### PROMPT:
All of the data below should be returned exactly.

### COLLECTED MATERIAL:
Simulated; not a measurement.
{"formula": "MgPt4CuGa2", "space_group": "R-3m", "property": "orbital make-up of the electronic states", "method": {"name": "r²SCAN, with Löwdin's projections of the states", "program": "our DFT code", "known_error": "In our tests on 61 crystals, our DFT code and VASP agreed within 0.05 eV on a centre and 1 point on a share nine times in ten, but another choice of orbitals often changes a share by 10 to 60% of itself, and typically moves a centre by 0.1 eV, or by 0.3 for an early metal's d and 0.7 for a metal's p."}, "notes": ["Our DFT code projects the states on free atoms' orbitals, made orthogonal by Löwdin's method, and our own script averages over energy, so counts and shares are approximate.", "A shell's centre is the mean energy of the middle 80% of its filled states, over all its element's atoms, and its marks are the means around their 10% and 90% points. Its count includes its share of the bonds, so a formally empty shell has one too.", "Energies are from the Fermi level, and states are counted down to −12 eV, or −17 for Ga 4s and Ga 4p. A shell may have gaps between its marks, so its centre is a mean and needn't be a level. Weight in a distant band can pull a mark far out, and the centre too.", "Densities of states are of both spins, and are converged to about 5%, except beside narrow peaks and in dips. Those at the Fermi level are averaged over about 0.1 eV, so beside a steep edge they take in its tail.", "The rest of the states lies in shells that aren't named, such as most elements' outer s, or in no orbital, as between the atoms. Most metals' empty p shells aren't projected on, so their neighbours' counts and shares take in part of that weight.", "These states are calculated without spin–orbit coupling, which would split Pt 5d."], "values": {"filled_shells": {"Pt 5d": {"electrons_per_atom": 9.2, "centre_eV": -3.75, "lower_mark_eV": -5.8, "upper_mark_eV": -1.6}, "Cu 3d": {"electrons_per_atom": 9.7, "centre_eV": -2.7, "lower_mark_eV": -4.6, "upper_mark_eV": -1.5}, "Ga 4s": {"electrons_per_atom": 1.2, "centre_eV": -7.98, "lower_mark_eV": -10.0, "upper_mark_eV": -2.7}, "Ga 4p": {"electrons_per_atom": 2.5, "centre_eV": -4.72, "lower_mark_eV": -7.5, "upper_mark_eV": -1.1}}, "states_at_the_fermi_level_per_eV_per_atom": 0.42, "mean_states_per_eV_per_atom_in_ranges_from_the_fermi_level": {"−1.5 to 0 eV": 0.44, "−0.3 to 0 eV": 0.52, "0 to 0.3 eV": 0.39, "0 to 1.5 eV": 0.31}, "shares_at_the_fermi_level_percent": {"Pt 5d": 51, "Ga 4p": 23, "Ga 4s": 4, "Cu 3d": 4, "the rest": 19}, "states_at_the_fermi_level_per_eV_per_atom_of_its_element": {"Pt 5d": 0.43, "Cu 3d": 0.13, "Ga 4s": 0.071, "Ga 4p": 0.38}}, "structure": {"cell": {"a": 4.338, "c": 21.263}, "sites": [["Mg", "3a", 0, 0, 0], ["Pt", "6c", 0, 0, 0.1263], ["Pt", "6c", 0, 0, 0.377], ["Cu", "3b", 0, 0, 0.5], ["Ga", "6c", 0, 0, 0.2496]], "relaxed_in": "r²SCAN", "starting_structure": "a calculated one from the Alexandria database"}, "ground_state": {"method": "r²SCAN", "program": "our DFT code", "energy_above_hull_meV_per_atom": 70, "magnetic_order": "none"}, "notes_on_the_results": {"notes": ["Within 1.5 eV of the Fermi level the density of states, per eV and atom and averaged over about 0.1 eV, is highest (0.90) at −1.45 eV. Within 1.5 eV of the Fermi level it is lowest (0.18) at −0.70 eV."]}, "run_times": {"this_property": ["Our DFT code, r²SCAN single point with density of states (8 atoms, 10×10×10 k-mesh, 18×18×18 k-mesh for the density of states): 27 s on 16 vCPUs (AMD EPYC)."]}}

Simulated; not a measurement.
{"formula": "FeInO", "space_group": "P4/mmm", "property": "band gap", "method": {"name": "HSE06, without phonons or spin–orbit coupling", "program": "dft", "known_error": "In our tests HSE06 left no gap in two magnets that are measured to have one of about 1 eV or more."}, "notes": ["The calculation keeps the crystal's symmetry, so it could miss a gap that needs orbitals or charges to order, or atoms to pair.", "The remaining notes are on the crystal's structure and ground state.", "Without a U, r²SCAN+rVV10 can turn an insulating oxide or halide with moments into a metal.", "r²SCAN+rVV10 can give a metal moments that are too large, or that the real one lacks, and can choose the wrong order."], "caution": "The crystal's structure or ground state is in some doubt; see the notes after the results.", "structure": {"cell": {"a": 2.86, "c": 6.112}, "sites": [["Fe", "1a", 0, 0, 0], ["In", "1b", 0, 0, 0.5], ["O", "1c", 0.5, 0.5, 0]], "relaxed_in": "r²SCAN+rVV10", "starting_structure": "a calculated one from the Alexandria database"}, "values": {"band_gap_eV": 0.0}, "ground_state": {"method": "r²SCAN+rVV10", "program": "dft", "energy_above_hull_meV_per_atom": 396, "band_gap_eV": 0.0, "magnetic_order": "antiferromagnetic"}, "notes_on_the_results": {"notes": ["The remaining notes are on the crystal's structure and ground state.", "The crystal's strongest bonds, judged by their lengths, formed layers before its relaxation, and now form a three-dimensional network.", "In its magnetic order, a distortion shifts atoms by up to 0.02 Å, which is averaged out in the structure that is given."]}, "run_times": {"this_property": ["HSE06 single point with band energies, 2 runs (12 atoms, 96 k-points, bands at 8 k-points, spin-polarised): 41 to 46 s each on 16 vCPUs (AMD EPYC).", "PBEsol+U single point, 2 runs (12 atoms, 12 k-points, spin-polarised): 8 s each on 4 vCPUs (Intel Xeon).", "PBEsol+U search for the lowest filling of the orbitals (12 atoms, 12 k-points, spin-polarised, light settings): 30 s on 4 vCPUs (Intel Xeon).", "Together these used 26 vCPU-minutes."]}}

### WRITTEN REPLY:
Simulated; not a measurement.
{"formula": "MgPt4CuGa2", "space_group": "R-3m", "property": "orbital make-up of the electronic states", "method": {"name": "r²SCAN, with Löwdin's projections of the states", "program": "our DFT code", "known_error": "In our tests on 61 crystals, our DFT code and VASP agreed within 0.05 eV on a centre and 1 point on a share nine times in ten, but another choice of orbitals often changes a share by 10 to 60% of itself, and typically moves a centre by 0.1 eV, or by 0.3 for an early metal's d and 0.7 for a metal's p."}, "notes": ["Our DFT code projects the states on free atoms' orbitals, made orthogonal by Löwdin's method, and our own script averages over energy, so counts and shares are approximate.", "A shell's centre is the mean energy of the middle 80% of its filled states, over all its element's atoms, and its marks are the means around their 10% and 90% points. Its count includes its share of the bonds, so a formally empty shell has one too.", "Energies are from the Fermi level, and states are counted down to −12 eV, or −17 for Ga 4s and Ga 4p. A shell may have gaps between its marks, so its centre is a mean and needn't be a level. Weight in a distant band can pull a mark far out, and the centre too.", "Densities of states are of both spins, and are converged to about 5%, except beside narrow peaks and in dips. Those at the Fermi level are averaged over about 0.1 eV, so beside a steep edge they take in its tail.", "The rest of the states lies in shells that aren't named, such as most elements' outer s, or in no orbital, as between the atoms. Most metals' empty p shells aren't projected on, so their neighbours' counts and shares take in part of that weight.", "These states are calculated without spin–orbit coupling, which would split Pt 5d."], "values": {"filled_shells": {"Pt 5d": {"electrons_per_atom": 9.2, "centre_eV": -3.75, "lower_mark_eV": -5.8, "upper_mark_eV": -1.6}, "Cu 3d": {"electrons_per_atom": 9.7, "centre_eV": -2.7, "lower_mark_eV": -4.6, "upper_mark_eV": -1.5}, "Ga 4s": {"electrons_per_atom": 1.2, "centre_eV": -7.98, "lower_mark_eV": -10.0, "upper_mark_eV": -2.7}, "Ga 4p": {"electrons_per_atom": 2.5, "centre_eV": -4.72, "lower_mark_eV": -7.5, "upper_mark_eV": -1.1}}, "states_at_the_fermi_level_per_eV_per_atom": 0.42, "mean_states_per_eV_per_atom_in_ranges_from_the_fermi_level": {"−1.5 to 0 eV": 0.44, "−0.3 to 0 eV": 0.52, "0 to 0.3 eV": 0.39, "0 to 1.5 eV": 0.31}, "shares_at_the_fermi_level_percent": {"Pt 5d": 51, "Ga 4p": 23, "Ga 4s": 4, "Cu 3d": 4, "the rest": 19}, "states_at_the_fermi_level_per_eV_per_atom_of_its_element": {"Pt 5d": 0.43, "Cu 3d": 0.13, "Ga 4s": 0.071, "Ga 4p": 0.38}}, "structure": {"cell": {"a": 4.338, "c": 21.263}, "sites": [["Mg", "3a", 0, 0, 0], ["Pt", "6c", 0, 0, 0.1263], ["Pt", "6c", 0, 0, 0.377], ["Cu", "3b", 0, 0, 0.5], ["Ga", "6c", 0, 0, 0.2496]], "relaxed_in": "r²SCAN", "starting_structure": "a calculated one from the Alexandria database"}, "ground_state": {"method": "r²SCAN", "program": "our DFT code", "energy_above_hull_meV_per_atom": 70, "magnetic_order": "none"}, "notes_on_the_results": {"notes": ["Within 1.5 eV of the Fermi level the density of states, per eV and atom and averaged over about 0.1 eV, is highest (0.90) at −1.45 eV. Within 1.5 eV of the Fermi level it is lowest (0.18) at −0.70 eV."]}, "run_times": {"this_property": ["Our DFT code, r²SCAN single point with density of states (8 atoms, 10×10×10 k-mesh, 18×18×18 k-mesh for the density of states): 27 s on 16 vCPUs (AMD EPYC)."]}}

Simulated; not a measurement.
{"formula": "FeInO", "space_group": "P4/mmm", "property": "band gap", "method": {"name": "HSE06, without phonons or spin–orbit coupling", "program": "dft", "known_error": "In our tests HSE06 left no gap in two magnets that are measured to have one of about 1 eV or more."}, "notes": ["The calculation keeps the crystal's symmetry, so it could miss a gap that needs orbitals or charges to order, or atoms to pair.", "The remaining notes are on the crystal's structure and ground state.", "Without a U, r²SCAN+rVV10 can turn an insulating oxide or halide with moments into a metal.", "r²SCAN+rVV10 can give a metal moments that are too large, or that the real one lacks, and can choose the wrong order."], "caution": "The crystal's structure or ground state is in some doubt; see the notes after the results.", "structure": {"cell": {"a": 2.86, "c": 6.112}, "sites": [["Fe", "1a", 0, 0, 0], ["In", "1b", 0, 0, 0.5], ["O", "1c", 0.5, 0.5, 0]], "relaxed_in": "r²SCAN+rVV10", "starting_structure": "a calculated one from the Alexandria database"}, "values": {"band_gap_eV": 0.0}, "ground_state": {"method": "r²SCAN+rVV10", "program": "dft", "energy_above_hull_meV_per_atom": 396, "band_gap_eV": 0.0, "magnetic_order": "antiferromagnetic"}, "notes_on_the_results": {"notes": ["The remaining notes are on the crystal's structure and ground state.", "The crystal's strongest bonds, judged by their lengths, formed layers before its relaxation, and now form a three-dimensional network.", "In its magnetic order, a distortion shifts atoms by up to 0.02 Å, which is averaged out in the structure that is given."]}, "run_times": {"this_property": ["HSE06 single point with band energies, 2 runs (12 atoms, 96 k-points, bands at 8 k-points, spin-polarised): 41 to 46 s each on 16 vCPUs (AMD EPYC).", "PBEsol+U single point, 2 runs (12 atoms, 12 k-points, spin-polarised): 8 s each on 4 vCPUs (Intel Xeon).", "PBEsol+U search for the lowest filling of the orbitals (12 atoms, 12 k-points, spin-polarised, light settings): 30 s on 4 vCPUs (Intel Xeon).", "Together these used 26 vCPU-minutes."]}}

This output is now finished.